Responding to a news item published in a section of the media, the Power Division spokesperson said the report failed to present up-to-date data, lacked proper factual linkage and was published without seeking the official version of the Power Division.
The spokesperson clarified that it is imperative to note that the Circular Debt Stock on June 30th 2025 can not be compared with its stock at the end of November 2025 that is only three months. Furthermore the story totally on a wrong footing attributed and connected the Circular Debt variation with Banks Agreement which was primarily meant for PHPL expensive debt replacement with much cheaper loan and that too with a five to six years plan to repay the loan itself.
Ideally, the spokesperson said, the period from July to November 2025 period could have been compared with July to November 2024. It has created misunderstanding. It is important to highlight that the said July to November 2024 increase is primarily attributable to seasonal factors that influence monthly Circular Debt movements and are typically reversed by the end of the fiscal year.
It is very important to note that the circular debt flow declined in December 25, resulting in a net circular debt flow of less than Rs 80 billion for the period from July to December 2025, he added.
The spokesperson also pointed out that the same news report acknowledged a significant reduction in circular debt during FY 2024-25, which stood at Rs1,614 billion as of June 2025. He said this reduction was achieved through improved operational efficiency of power distribution companies (DISCOs), strengthening of macroeconomic variables and waiver of late payment interest following successful negotiations with Independent Power Producers (IPPs).
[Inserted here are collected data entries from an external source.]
Neural-network predictions for materials that may not exist (not first-principles results):

ML-r²SCAN+U run on CaNi(SeO4)2 (R-3, rhombohedral) finished: bulk elastic modulus = 64 GPa
ML-r2SCAN meta-GGA run on MgMn2Pd3 (C2/m) finished: bulk elastic modulus = 125 GPa
ML-r2SCAN meta-GGA run on Mg3BaO4 (P-3, trigonal) finished: bulk elastic modulus = 92 GPa
ML-r2SCAN meta-GGA run on Mg6GeN2Se (Fm-3m, cubic) finished: bulk elastic modulus = 88 GPa
ML-r2SCAN meta-GGA run on YMnGa6 (P4/mmm, tetragonal) finished: bulk elastic modulus = 77 GPa
ML-r2SCAN meta-GGA run on Zn6SnBi (Fm-3m, cubic) finished: bulk elastic modulus = 62 GPa
ML-r2SCAN meta-GGA run on FrCsLi10B4O12 (P2_1, monoclinic) finished: bulk elastic modulus = 60 GPa
ML-r2SCAN meta-GGA run on CaZn4Pt (Pmma, orthorhombic) finished: bulk elastic modulus = 79 GPa
ML-r2SCAN meta-GGA run on Hf2MnCo5B2 (P4/mbm, tetragonal) finished: bulk elastic modulus = 217 GPa
ML-r2SCAN meta-GGA run on HfZrRh (Cmcm) finished: bulk elastic modulus = 148 GPa
ML-r2SCAN meta-GGA run on Ru2Be2Ag (P4/mbm, tetragonal) finished: bulk elastic modulus = 199 GPa
ML-GGA-PBEsol run on Sr3Mg3Re4Si3Ge3 (Amm2, orthorhombic) finished: bulk elastic modulus = 85 GPa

It is expected that by the close of the current fiscal year, the Circular Debt position will be fully contained, with no net addition to the overall stock. This expectation is consistent with historical trends, wherein seasonal fluctuations typically normalize in the latter part of the fiscal year.
The spokesperson emphasized that these seasonal variations in Circular Debt flow have no implications for consumer-end electricity tariffs and therefore do not impact end-user pricing.
It is also pertinent to highlight that DISCOs’ inefficiencies during FY 2024-25, as compared to FY 2023-24, were reduced by Rs 193 billion. Similarly, inefficiencies during Jul-Dec 25 further declined by Rs. 49 billion compared to the corresponding period of Jul-Dec 24.
These improvements, he said, reflected the government’s continued commitment to enhancing operational efficiency and maintaining financial discipline in the power sector.
Additionally, it is pertinent to mention that the Rs. 1,225 billion Circular Debt Settlement Plan is to be implemented over a six-year period wherein existing CD stock shall be refinanced at favourable terms. Till date the first tranche of the settlement has been received. The stock shall be eliminated in next six years along with discontinuation of Debt Service Surcharge.